[WHAT IS BEING ASKED]
Consult the text on discontinued camera systems and answer these questions.
(a) From which mount to which mount did Canon change back in the film days?
(b) Which mount did Olympus favor when it orphaned its Four Thirds cameras?
(c) What was the megapixel count of the E-5's sensor?

[EXCERPT TO READ]
It's odd to make an investment in a system and then have that system go away. The earliest I knew of this was back in the film days when Canon changed their lens mount from the FD mount to the EOS mount. They bit the bullet and made the change because the Canon engineers were convinced that the narrow diameter of their camera's FD mount would restrict their ability to design fast and long lenses. Rather than compromise on optical performance they instead pissed off the legions of photographers who had made vast investments in bodies and lenses. And they gave Nikon (same basic mount for the last 10,000 years) a goldmine filled with marketing ammunition.
In the long run it proved to be a prescient move as it allowed them a free hand in lens design and allowed for a flexible electronic interface that made their transition from film to digital that much easier.
More recently Olympus orphaned their Four Thirds cameras (the ones with traditional moving mirrors) in favor of a Micro Four Thirds mount, a move necessitated by the change in the way the cameras auto focused and the amount of space between the back of the lenses and the actual sensor. I can't imagine you were a happy camper if you had just migrated to the older system right before the switch and had just sunk significant money into a couple of E-5 bodies and some lenses like the 7-14mm f2.8, the 14-35mm f2.0 and the 35-100mm f2.0. All incredibly good lenses that never worked as well (focusing) with adapters and the newer EM cameras.
While the lenses would likely last for decades and give the same ultra high quality performance you would be stuck with whatever the final and most advanced camera in the system might be. In the case of Olympus it was the E-5 with a 12 megapixel sensor and a few glitches, like a penchant for back and front focusing. If you were hellbent on staying with your system I guess your short term workaround would be to go out and buy as many remaindered cameras bodies as you could so you would always have a workable candidate to put behind the lenses. But you would never be able to take advantage of the advances in sensor design that have occurred since that camera's tenure in the market. Still, if you are willing to deal with manually focusing the lens you could upgrade to the EM-1 family and still use the optics in which you've invested. So, not really a totally orphaned system.

[RECORDED DATA]
Sc2MoO6 in P42/mnm, (001) surface, 13.9 Å film / r2SCAN+D3(BJ)-ATM / EA 2.51 eV
ordered Ga0.75Al0.25As0.75Sb0.25 in R3m, rhombohedral, (11-20) face, thickness t = 6.1 Å / r²SCAN / EA 4.78 eV
Tl2Pb2Se3 in C2/m, monoclinic, (110) face, thickness t = 4.1 Å / r2SCAN+SOC / EA 3.62 eV
B4PAs2Sb in R3m, rhombohedral, (11-20) face, thickness t = 8.5 Å / MVS / EA 4.68 eV
alpha-gallium(II) bromide, (001) face, thickness t = 10.0 Å / SOGGA / EA 3.41 eV
Pb4CdS3Se2 in I4mm, tetragonal, (100) face, thickness t = 8.4 Å / HSE06 / EA 3.22 eV
monoclinic hafnium dioxide, (100) face, thickness t = 15.1 Å / GGA-PBEsol / EA 3.63 eV; vs observed: HfO2 (phase not stated): electron affinity 2.5 eV
AgZnInTe3 in Cm, (010) surface, 6.7 Å film / vdW-DF3-opt1 / EA 4.20 eV
HgS in P42/mnm, (101) surface, 14.4 Å film / r²SCAN / EA 3.82 eV
CaMg2S3 in Immm, (010) surface, 13.5 Å film / GGA-PBEsol / EA 2.13 eV
ordered Cd0.4Hg0.6Te in Imm2, orthorhombic, (100) face, thickness t = 4.6 Å / BEEF-vdW / EA 3.91 eV
Mg2Cd3Se2Te3 in I-4m2, (100) surface, 4.5 Å film / r²SCAN / EA 3.61 eV
ordered In0.2Ga0.8P0.8As0.2 in R3m, rhombohedral, (11-20) face, thickness t = 3.9 Å / HSE06 / EA 3.43 eV
Sb2SeTe2 in P-1, triclinic, 2D sheet, 1-layer-thick film / rVV10 / EA 4.69 eV
SnWMoS6 in Cm, monoclinic, 2D sheet, layer count 2 / r2SCAN+D3(BJ) / EA 5.14 eV
HfSnPtSe6, 2D sheet / HISS / EA 4.61 eV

[ANSWER BOX]
(a) From the FD mount to the EOS mount.
(b) The Micro Four Thirds mount.
(c) 12 megapixels.